Australian IT managers have overcome upgrade fatigue by extending the lifespan of their PCs from three years to five.
Shrinking IT budgets forced companies to review PC upgrades and new machines introduced in the past four years last longer. This is why lifespans are being extended to suit, said System Administrators Guild (SAGE-AU) president Andrew Hennell who canvassed the group's membership base to find out how often organisations replace PCs.
"[Earlier] machines had to be turned over at three years or less because they couldn't handle the newer software in terms of CPU, memory or storage, so upgrading was not cost-effective compared to replacement; but newer machines can remain cost-effective for up to five years," Hennell said.

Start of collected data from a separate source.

Relaxed crystal structures

Ta2SbAs (P-6m2), relaxed in r2SCAN+rVV10:
{"group": "P-6m2", "cell": {"a": 3.474, "c": 7.241}, "sites": [["Ta", "2g", 0, 0, 0.2314], ["As", "1c", "1/3", "2/3", 0], ["Sb", "1d", "1/3", "2/3", 0.5]]}

Pa2SbAs (R-3m), relaxed in r2SCAN+rVV10:
{"group": "R-3m", "cell": {"a": 4.167, "c": 20.978}, "sites": [["Pa", "6c", 0, 0, 0.2585], ["As", "3a", 0, 0, 0], ["Sb", "3b", 0, 0, 0.5]]}

Ta5Sb2As (I4/mcm), relaxed in r2SCAN+rVV10:
{"group": "I4/mcm", "cell": {"a": 10.414, "c": 5.277}, "sites": [["Ta", "4b", 0, 0.5, 0.25], ["Ta", "16k", 0.071, 0.2203, 0], ["As", "4a", 0, 0, 0.25], ["Sb", "8h", 0.1692, 0.6692, 0]]}

Ta5Sb3As (Cm), relaxed in r2SCAN+rVV10:
{"group": "Cm", "cell": {"a": 14.31, "b": 3.506, "c": 10.021, "beta": 134.02}, "sites": [["Ta", "2a", 0, 0, 0], ["Ta", "2a", 0.3689, 0, 0.0667], ["Ta", "2a", 0.316, 0, 0.6827], ["Ta", "2a", 0.6331, 0, 0.9469], ["Ta", "2a", 0.6906, 0, 0.3142], ["As", "2a", 0.2751, 0, 0.2204], ["Sb", "2a", 0.0524, 0, 0.3535], ["Sb", "2a", 0.7098, 0, 0.7606], ["Sb", "2a", 0.9519, 0, 0.6457]]}

Ta4WSb3As (Cm), relaxed in r2SCAN+rVV10:
{"group": "Cm", "cell": {"a": 14.166, "b": 3.527, "c": 9.937, "beta": 133.91}, "sites": [["W", "2a", 0, 0, 0], ["Ta", "2a", 0.375, 0, 0.0686], ["Ta", "2a", 0.3193, 0, 0.6909], ["Ta", "2a", 0.6258, 0, 0.9418], ["Ta", "2a", 0.6871, 0, 0.3058], ["As", "2a", 0.2743, 0, 0.2165], ["Sb", "2a", 0.0543, 0, 0.3565], ["Sb", "2a", 0.7098, 0, 0.7629], ["Sb", "2a", 0.9488, 0, 0.6407]]}

Ta10Sb5As2Te (Pm), relaxed in r2SCAN+rVV10:
{"group": "Pm", "cell": {"a": 10.281, "b": 3.528, "c": 10, "beta": 89.67}, "sites": [["Ta", "1a", 0, 0, 0], ["Ta", "1a", 0.3687, 0, 0.6995], ["Ta", "1a", 0.3154, 0, 0.3666], ["Ta", "1a", 0.6323, 0, 0.314], ["Ta", "1a", 0.6897, 0, 0.6237], ["As", "1a", 0.2751, 0, 0.9462], ["Sb", "1a", 0.0513, 0, 0.2992], ["Sb", "1a", 0.7101, 0, 0.0509], ["Sb", "1a", 0.9504, 0, 0.6951], ["Ta", "1b", 0.5001, 0.5, 0.5], ["Ta", "1b", 0.8677, 0.5, 0.1987], ["Ta", "1b", 0.8161, 0.5, 0.8673], ["Ta", "1b", 0.1333, 0.5, 0.814], ["Ta", "1b", 0.191, 0.5, 0.1243], ["As", "1b", 0.7737, 0.5, 0.4458], ["Sb", "1b", 0.5529, 0.5, 0.801], ["Te", "1b", 0.214, 0.5, 0.552], ["Sb", "1b", 0.4518, 0.5, 0.1943]]}

Ta10Sb5As2I (Pm), relaxed in r2SCAN+rVV10:
{"group": "Pm", "cell": {"a": 10.296, "b": 3.543, "c": 9.981, "beta": 89.71}, "sites": [["Ta", "1a", 0, 0, 0], ["Ta", "1a", 0.3707, 0, 0.6987], ["Ta", "1a", 0.3166, 0, 0.3629], ["Ta", "1a", 0.6302, 0, 0.3139], ["Ta", "1a", 0.6889, 0, 0.6229], ["As", "1a", 0.2749, 0, 0.9454], ["Sb", "1a", 0.0513, 0, 0.2973], ["Sb", "1a", 0.7105, 0, 0.0513], ["Sb", "1a", 0.9483, 0, 0.6957], ["Ta", "1b", 0.4998, 0.5, 0.4987], ["Ta", "1b", 0.8685, 0.5, 0.1978], ["Ta", "1b", 0.8158, 0.5, 0.8679], ["Ta", "1b", 0.1307, 0.5, 0.8159], ["Ta", "1b", 0.1921, 0.5, 0.1244], ["As", "1b", 0.7721, 0.5, 0.4448], ["Sb", "1b", 0.5533, 0.5, 0.8001], ["I", "1b", 0.2134, 0.5, 0.5518], ["Sb", "1b", 0.4524, 0.5, 0.1921]]}

Ta10Sb5As2Te (Pm), relaxed in rev-vdW-DF2:
{"group": "Pm", "cell": {"a": 10.348, "b": 3.522, "c": 9.999, "beta": 89.56}, "sites": [["Ta", "1a", 0, 0, 0], ["Ta", "1a", 0.3705, 0, 0.698], ["Ta", "1a", 0.3162, 0, 0.3648], ["Ta", "1a", 0.6302, 0, 0.315], ["Ta", "1a", 0.6891, 0, 0.6247], ["As", "1a", 0.2756, 0, 0.9457], ["Sb", "1a", 0.0507, 0, 0.3025], ["Sb", "1a", 0.7102, 0, 0.0509], ["Sb", "1a", 0.9508, 0, 0.6906], ["Ta", "1b", 0.5, 0.5, 0.5], ["Ta", "1b", 0.8693, 0.5, 0.1972], ["Ta", "1b", 0.8169, 0.5, 0.8654], ["Ta", "1b", 0.131, 0.5, 0.8152], ["Ta", "1b", 0.1903, 0.5, 0.1252], ["As", "1b", 0.7742, 0.5, 0.4452], ["Sb", "1b", 0.5526, 0.5, 0.8045], ["Te", "1b", 0.2134, 0.5, 0.5519], ["Sb", "1b", 0.4521, 0.5, 0.1897]]}
Relaxed structures: TiSe2

In TiSe2, every Ti atom was replaced by V, Ge or Pt. Each began in the structure of TiSe2, and the atoms and the lattice relaxed within its symmetry.

VSe2 (P-3m1), spin-polarized, not the ground state, relaxed in PBE+D3(BJ) (VASP):
{"group": "P-3m1", "cell": {"a": 3.298, "c": 5.984}, "sites": [["Se", "2d", "1/3", "2/3", 0.263], ["V", "1a", 0, 0, 0]]}

VSe2 (P-3m1), spin-polarized, not the ground state, relaxed in r2SCAN+rVV10 (VASP) (doubtful):
{"group": "P-3m1", "cell": {"a": 3.411, "c": 6.14}, "sites": [["Se", "2d", "1/3", "2/3", 0.2499], ["V", "1a", 0, 0, 0]]}

GeSe2 (P-3m1), relaxed in PBE+D3(BJ) (VASP):
{"group": "P-3m1", "cell": {"a": 3.604, "c": 5.928}, "sites": [["Ge", "1a", 0, 0, 0], ["Se", "2d", "1/3", "2/3", 0.2555]]}

PtSe2 (P-3m1), relaxed in LDA (SIESTA):
{"group": "P-3m1", "cell": {"a": 3.735, "c": 4.844}, "sites": [["Pt", "1a", 0, 0, 0], ["Se", "2d", "1/3", "2/3", 0.2676]]}

GeSe2 (P-3m1), held on the lattice of TiSe2, relaxed in PBE+D3(BJ) (VASP):
{"group": "P-3m1", "cell": {"a": 3.483, "c": 5.862}, "sites": [["Ge", "1a", 0, 0, 0], ["Se", "2d", "1/3", "2/3", 0.2631]]}

GeSe2 (P-3m1), held on the lattice of TiSe2, relaxed in r2SCAN+rVV10 (VASP):
{"group": "P-3m1", "cell": {"a": 3.545, "c": 6.098}, "sites": [["Ge", "1a", 0, 0, 0], ["Se", "2d", "1/3", "2/3", 0.2467]]}

Relaxed structures: W2MoGe2Si4

One point defect at a time was put into W2MoGe2Si4: Si vacancy (next to 5 Ge and 5 W); W vacancy (next to 5 Ge and 5 Si); N interstitial. The perfect cell has 27 atoms. Its lattice was held, and the atoms relaxed.

W2MoGe2Si4 (Cm), relaxed in PBE (VASP):
{"group": "Cm", "cell": {"a": 8.646, "b": 3.266, "c": 9.801, "beta": 112.22}, "sites": [["Ge", "2a", 0.1651, 0.5, 0.5536], ["Ge", "2a", "1/6", 0.5, 0.8903], ["Mo", "2a", 0.4968, 0.5, 0.3297], ["Si", "2a", 0.1635, 0.5, 0.2207], ["Si", "2a", 0.3353, 0, 0.4406], ["Si", "2a", 0.3369, 0, 0.117], ["Si", "2a", 0.339, 0, 0.7794], ["W", "2a", 0.0001, 0, 0.0037], ["W", "2a", 0.4967, 0.5, 0.6649]]}

A neutral Si vacancy (next to 5 Ge and 5 W) in W2MoGe2Si4 (Cm), 27-atom cell, relaxed in PBE (VASP):
26
Lattice="4.323 -4.8994 0.014 -4.323 -4.8994 -0.014 3.735 0 -9.0613" pbc="T T T"
Ge 6.13 -6.447 -7.999
Ge 2.054 -4.899 -7.993
Ge 6.13 -3.352 -7.999
Si 4.316 -8.121 -7.086
Si 4.316 -1.677 -7.086
W 2.468 -6.575 -5.991
W -1.744 -4.899 -6.007
W 2.468 -3.224 -5.991
Ge 4.945 -6.462 -5.1
Ge 4.945 -3.337 -5.1
Ge 0.628 -4.899 -5.024
Si 3.069 -8.149 -3.967
Si 3.079 -4.899 -4.03
Si 3.069 -1.65 -3.967
Mo 1.253 -6.535 -2.992
Mo -3.073 -4.899 -2.994
Mo 1.253 -3.264 -2.992
Si -0.595 -8.176 -2.012
Si -0.589 -4.899 -2.01
Si -0.595 -1.623 -2.012
Si -2.443 -6.526 -1.046
Si 1.825 -4.899 -1.021
Si -2.443 -3.273 -1.046
W -0.003 -6.593 -0.093
W -0.003 -3.206 -0.093
W -4.265 -4.899 -0.042

A neutral W vacancy (next to 5 Ge and 5 Si) in W2MoGe2Si4 (Cm), 27-atom cell, relaxed in PBE (VASP):
26
Lattice="4.323 -4.8994 0.014 -4.323 -4.8994 -0.014 3.735 0 -9.0613" pbc="T T T"
Ge 1.877 -4.899 -8.088
Ge 6.217 -6.48 -7.98
Ge 6.217 -3.319 -7.98
Si 4.271 -8.171 -7.059
Si 4.288 -4.899 -7.097
Si 4.271 -1.628 -7.059
W 2.513 -6.505 -6.024
W 2.513 -3.294 -6.024
Ge 0.729 -8.25 -5.062
Ge 0.729 -1.549 -5.062
Ge 0.542 -4.899 -5.048
Si 3.084 -8.126 -3.989
Si 3.041 -4.899 -3.98
Si 3.084 -1.672 -3.989
Mo 1.241 -6.525 -3.002
Mo -3.062 -4.899 -2.97
Mo 1.241 -3.274 -3.002
Si -0.591 -8.15 -2.015
Si -0.596 -4.899 -2.01
Si -0.591 -1.649 -2.015
Si 1.835 -4.899 -1.068
Si 1.855 -8.124 -1.035
Si 1.855 -1.675 -1.035
W 0.027 -6.528 -0.026
W 4.335 -4.899 -0.036
W 0.027 -3.271 -0.026

A neutral N interstitial in W2MoGe2Si4 (Cm), 27-atom cell, relaxed in PBE (VASP):
28
Lattice="4.323 -4.8994 0.014 -4.323 -4.8994 -0.014 3.735 0 -9.0613" pbc="T T T"
N 4.59 -8.166 -8.753
Ge 1.905 -8.166 -8.075
Ge 6.25 -6.44 -7.98
Ge 1.926 -4.992 -7.994
Si 4.342 -4.889 -7.029
Si 0.095 -3.266 -6.968
Si 4.342 -1.643 -7.029
W 2.578 -6.557 -5.994
W -1.745 -4.875 -6.008
W 2.52 -3.266 -6.012
Ge 0.671 -8.166 -5.001
Ge 0.686 -4.928 -4.984
Ge 0.686 -1.605 -4.984
Si -1.225 -6.533 -3.981
Si 3.099 -4.899 -3.967
Si -1.207 -3.266 -3.985
Mo 1.293 -6.558 -2.973
Mo -3.03 -4.874 -2.987
Mo 1.275 -3.266 -2.991
Si -0.604 -8.166 -2.002
Si -0.563 -4.892 -2.031
Si -0.563 -1.641 -2.031
Si -2.43 -6.53 -1.081
Si 1.893 -4.902 -1.067
Si -2.326 -3.266 -1.096
W -0.035 -6.369 -0.068
W -0.035 -0.164 -0.068
W 0.043 -3.266 -0.016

While most support problems are related to software and operating systems, Hennell said the use of thin clients can greatly reduce total cost of ownership (TCO) compared to PCs.
"But there are hidden costs in the newer PCs. Faster CPUs run hotter, consume more power and place higher demands on airconditioning systems," he said.
A number of SAGE-AU members reported costs as high as $100 per annum per machine or over $1000 per server rack.
As a result, a slower-speed machine with coolest CPU that could still run all the required software was seen as being more cost-effective than the fastest PC.
Tomago Aluminium IS functional leader Christine Cameron has a four-year cyclical replacement program.
Cameron said a guaranteed replacement program was implemented three years ago to shore up funding commitments.
However, she said most support problems are not related to software but to end users.
"They often generate problems by fiddling with something we haven't yet locked down, particularly on laptops," Cameron said.
"We have a strict policy though to replace both the hardware and operating system at the same time to reduce the effort involved in an upgrade."
The IT manager for a national television broadcasting network who requested anonymity agreed that user-implemented applications and the hidden costs this brings to the organisation are a "big issue".